X_{\text{projected}} = X_{\text{centered}} \cdot W

Where:

$W$ $W$ is a matrix whose columns are the top $k$ eigenvectors
- If we keep 2 components, $W$ has shape $d \times 2$
$X_{\text{projected}}$ is your data in the new $k$ -dimensional space

💡 This is where dimensionality reduction happens — the data is now compressed while keeping most of its structure.

Next, let’s implement PCA from scratch in NumPy and compare it with sklearn.PCA.

# 1. Center the data
X_centered = X_std - np.mean(X_std, axis=0)  # shape: (n_samples, n_features)

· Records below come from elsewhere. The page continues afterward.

Computed values

Formula & Space group & Theory & Result \\
\hline
orthorhombic ZnSnN2 & Pna21 & r2SCAN & m_h* (∥ b) 0.93 m₀; a-axis hole mass m_h,a 1.6 m₀; effective mass of holes in the c direction 2.0 m₀ \\
Co5 Li7 O12 & P-1 & r2SCAN+U & m_h* at 3° from [1−10] 3.6 m₀; m_h* at 3° from [110] 4.2 m₀; effective mass of holes along c* 18 m₀ \\
Na2TlInSe4 & I-4 & r2SCAN+rVV10 & effective hole mass parallel to the ab plane 1.2 m₀; effective mass of holes in the c direction 0.40 m₀ \\
BaPtCl6 & R-3m & r2SCAN+rVV10 & effective hole mass parallel to the ab plane 2.0 m₀; effective mass of holes in the c direction 9.1 m₀ \\
PdC8O2N2H10I2 & P-1 & r2SCAN+rVV10 & m_h* at 8° from [01−1] 1.5 m₀; m_h* at 13° from [011] 2.4 m₀; hole mass 4° off the bc-plane normal 22 m₀ \\
LaAg3Se3 & R-3 & r2SCAN+rVV10 & effective hole mass parallel to the ab plane 0.68 m₀; effective mass of holes in the c direction 1.2 m₀ \\
Cs1 Li1 Nd2 S4 & Cmcm & r2SCAN+rVV10 & effective mass of holes in the c direction 0.88 m₀; a-axis hole mass m_h,a 2.2 m₀; m_h* (∥ b) 4.8 m₀ \\
F8 Fe2 Mn1 & I-42m & r2SCAN+U & effective hole mass parallel to the ab plane 20 m₀ \\
Ac1 Co1 Cs1 O4 & P2_1/m & r2SCAN+U & hole mass 9° off the bc-plane normal 25 m₀; hole effective mass at 9 degrees from the crystallographic c direction 44 m₀ \\
Cs3 S1 Te2 & P-62m & r2SCAN+rVV10 & effective hole mass parallel to the ab plane 22 m₀; effective mass of holes in the c direction 0.77 m₀ \\
Mn3 O16 Sb2 Ti3 & P1 & r2SCAN+U & hole mass 9° off the bc-plane normal 2.5 m₀; hole mass m_h at 28° off the b-axis 5.2 m₀; m_h* at 7° from [01−1] 9.2 m₀ \\
B4 Ba1 O12 Sb2 & C2/c & r2SCAN & effective mass of holes at 3° to the a-axis 4.6 m₀; m_h* (∥ b) 4.8 m₀; hole effective mass at 3° from the normal to the ab plane 13 m₀ \\
Ag1 Ga1 Ge1 Se4 & I-4 & r2SCAN+rVV10 & effective hole mass parallel to the ab plane 1.2 m₀; effective mass of holes in the c direction 1.8 m₀ \\
Ce2 Rb3 S6 Y1 & C2/m & r2SCAN+rVV10 & m_h* (∥ b) 38 m₀; a-axis hole mass m_h,a 38 m₀ \\
selenate jarosite KFe3(SeO4)2(OH)6 & - & r2SCAN+U & effective hole mass parallel to the ab plane 0.98 m₀; effective mass of holes in the c direction 38 m₀ \\
Nb2 Ni3 Se8 & Pbam & r2SCAN & a-axis hole mass m_h,a 1.3 m₀; effective mass of holes in the c direction 1.5 m₀; m_h* (∥ b) 2.5 m₀ \\
In1 La1 Se3 Zn1 & P2_1/m & r2SCAN+rVV10 & [10−1] hole mass 0.60 m₀; m_h* (∥ b) 0.88 m₀; m_h* at 14° from [101] 3.3 m₀ \\
Br1 In5 S5 & Pmn2_1 & r2SCAN & effective mass of holes in the c direction 0.60 m₀; a-axis hole mass m_h,a 0.73 m₀; m_h* (∥ b) 1.8 m₀ \\
Co1 O2 Rb5 Se1 & P4/mmm & r2SCAN+rVV10 & effective hole mass parallel to the ab plane 16 m₀ \\
Ir1 La3 O7 & Cmcm & r2SCAN & effective mass of holes in the c direction 2.7 m₀; a-axis hole mass m_h,a 7.7 m₀; m_h* (∥ b) 11 m₀ \\
Cs1 Ge1 O1 S2 Tl1 & C2/m & r2SCAN+rVV10 & m_h* (∥ b) 0.45 m₀; m_h* normal to the bc plane 2.4 m₀; effective mass of holes in the c direction 7.3 m₀ \\
B4 Gd2 O9 & P-1 & r2SCAN & hole effective mass m_h* at 10° from the b* axis 4.1 m₀; effective mass of holes at 12° to the a-axis 12 m₀; hole effective mass at 12° from the normal to the ab plane 18 m₀ \\
Br5 Fr2 In1 & I4mm & r2SCAN+rVV10 & effective hole mass parallel to the ab plane 1.9 m₀; effective mass of holes in the c direction 39 m₀ \\
Ba3As2P & P-62m & r2SCAN+rVV10 & effective hole mass parallel to the ab plane 2.6 m₀; effective mass of holes in the c direction 0.84 m₀ \\
C20H14O2S2 & C2/c & r2SCAN+rVV10 & m_h* (∥ b) 12 m₀; m_h* at 23° from [101] 13 m₀; m_h* at 19° from [10−1] 19 m₀ \\
Cs2 F6 Ga1 Li1 & P-3m1 & r2SCAN & effective mass of holes in the c direction 8.5 m₀ \\
C3 N6 Pu2 & C2/m & r2SCAN & effective mass of holes in the c direction 1.1 m₀; m_h* (∥ b) 8.2 m₀ \\
C10H16Ga2 & P2_1/c & r2SCAN+rVV10 & hole mass 3° off the bc-plane normal 1.7 m₀; m_h* (∥ b) 13 m₀; hole effective mass at 3 degrees from the crystallographic c direction 16 m₀ \\
KIrF5 & C2/c & r2SCAN & effective mass of holes in the c direction 1.9 m₀; m_h* normal to the bc plane 47 m₀ \\
Ba2 Te4 Zr1 & P2_1/m & r2SCAN+rVV10 & m_h* (∥ b) 0.36 m₀; m_h* at 12° from [10−1] 2.3 m₀; [101] hole mass 3.5 m₀ \\
KOsH2Cl8 & P-1 & r2SCAN+rVV10 & effective mass of holes at 4° to the a-axis 2.6 m₀; hole effective mass at 20 degrees from the crystallographic c direction 16 m₀ \\
Cs1 O8 Se2 Tl1 & R-3 & r2SCAN & effective hole mass parallel to the ab plane 5.9 m₀; effective mass of holes in the c direction 4.8 m₀ \\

# 2. Compute the covariance matrix
n_samples = X_centered.shape[0]
cov_matrix = (1 / (n_samples - 1)) * X_centered.T @ X_centered  # shape: (d, d)

# 3. Perform eigen decomposition
eigenvalues, eigenvectors = np.linalg.eig(cov_matrix)

# 4. Sort eigenvectors by descending eigenvalues
idx = np.argsort(eigenvalues)[::-1]
eigenvalues = eigenvalues[idx]
eigenvectors = eigenvectors[:, idx]

# 5. Compute explained variance ratio
explained_variance_ratio = eigenvalues / np.sum(eigenvalues)
cumulative_variance = np.cumsum(explained_variance_ratio)

# 6. Show explained variance information
print("Explained Variance Ratio (first 5):", explained_variance_ratio[:5])
print("Cumulative Variance (first 5):", cumulative_variance[:5])

# 7. Choose top k components
k = 2
W = eigenvectors[:, :k]  # shape: (d, k)

# 8. Project the data
X_pca = X_centered @ W  # shape: (n_samples, k)

# 9. Visualize the projection
plt.figure(figsize=(8, 6))
colors = ['red', 'green', 'blue']
for t, color in zip(np.unique(y), colors):
    plt.scatter(X_pca[y == t, 0], X_pca[y == t, 1], label=data.target_names[t], color=color, edgecolor='k', s=60)

plt.xlabel("PC1")
plt.ylabel("PC2")
plt.title("PCA Projection (Scratch Implementation)")
plt.legend()
plt.grid(True)
plt.tight_layout()
plt.show()

Outputs:

Explained Variance Ratio (first 5): [0.36198848 0.1920749  0.11123631 0.0706903  0.06563294]
Cumulative Variance (first 5): [0.36198848 0.55406338 0.66529969 0.73598999 0.80162293]

It Works!!

Our scratch implementation of PCA successfully extracts the principal components from the standardized Wine dataset.

The top 5 principal components explain over 80% of the total variance, confirming that most of the dataset's structure is captured in just a few directions.
The PC1 vs PC2 scatter plot (shown above) reveals clear clustering of the three classes — closely matching the top-left corner of the PCA scatterplot matrix generated using sklearn.

This confirms that:

The covariance computation, eigen decomposition, and projection steps behave exactly as expected.
Our scratch PCA accurately replicates the key behavior of sklearn.PCA.

We've successfully built a PCA implementation from the ground up!